In the article, Evidence that Oil Limits are Leading to Declining Economic Growth, Tverberg states that the real down-trend of global GDP growth may indeed be understated. This is due to countries understating true inflation rates as well as adding increasing amounts of debt.

So, in a nutshell there is no way to tell what is the true global GDP growth rate. Moreover, I believe the manufacturing of derivatives, the printing of money and repurchasing of Treasuries and Bonds by central banks have destroyed the ability for the market to correctly value goods, services and commodities.

As the world’s global oil supply peaks and starts to decline, global GDP growth will turn negative putting more pressure on all the trillions of dollars of global conventional assets under management described in the beginning of the article.

The majority of analysts fail to understand that the $85.2 trillion in global conventional assets are actually not assets but rather debts and liabilities that need to be repaid in the future. I call these supposed assets ENERGY IOU’s.

GOLD & SILVER ARE STORES OF TRADE-ABLE ENERGY VALUE

The reason why gold and silver have been excellent stores of value in the past several thousand years is due to their nature of being stores of TRADE-ABLE ENERGY VALUE. This holds true even today… actually more so.

The difference between the global conventional assets and physical gold and silver, is that one is an ENERGY DEBT, whereas the latter is an ENERGY ASSET VALUE. Now, I am not saying there is energy contained in an ounce of gold or silver, rather it is in a form trade-able energy value.
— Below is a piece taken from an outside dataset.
DFT results

DFT-PBEsol gives rhombohedral NTi3 (R-3c) a C33 of 290.6 GPa, a C44 of 88.81 GPa, a Poisson's ratio from the Hill-averaged bulk and shear moduli of 0.281, a polycrystalline P-wave velocity of 7.598 km s⁻¹, an isotropic aggregate V_S of 4.190 km s⁻¹ and a Debye temperature (elastic) of 584.9 K.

Each ounce of gold and silver are paid in full energy value that can be traded for energy values contained in goods and services. When supply and demand forces are in equilibrium, the overwhelming value of a good or service is determined by all the forms of energy in all stages. This is complex concept that will be explained in future posts and articles.

However, if we think about all the complex stages in bringing a good to market, the majority of its value is derived from the different forms of energy whether that be oil, coal, electricity, human or animal labor.

I realize this Energy Theory of Value will stir up a lot of debate, but I believe as more individuals understand the whole complex energy system of providing goods and services to market, the theory will gain favor. If we think about it, competition between the large corporations today have done a pretty good job in balancing the forces of supply and demand. I am not saying in all cases, but in the majority.

As these large corporations compete in the market place and the result is a balancing of the supply and demand forces, what is left over is their margins of profit or loss. If we were to take the time to add up all the costs in energy in all forms and in all stages that were consumed into providing a good or service, we would find the overwhelming value came from energy.

THE BEST FUNDAMENTAL REASON TO OWN GOLD & SILVER IS DUE TO THEIR STORE OF ENERGY VALUE

Most gold and silver bugs believe in the precious metals because they have no counter-party risk. Once an investor purchases an ounce of gold or silver, they own the asset outright which behaves like a store of value.

However, I believe most of the precious metal investors fail to grasp that it is the energy value component in gold and silver that make them such an excellent store of value. As I mentioned above, the $85.2 trillion in global conventional assets are not assets but rather ENERGY IOU’s that need to be repaid in the future.

In addition, a great deal of the supposed wealth wrapped up in commercial and residential real estate will evaporate as future energy constraints destroy the ability for mortgages to be repaid. This will cause a negative feedback loop that will make real estate values decline for years to come.

As the world oil supply peaks and then declines, there will be less available energy to repay those holding pension plans, insurance funds and mutual funds. Thus, managers of these funds will be forced to switch to holding physical assets such as gold and silver that guarantee a store of value rather than holding increasingly worthless financial products that no longer provide a rate of interest or behave like a store of value.

I believe this transition will likely occur much sooner than most realize.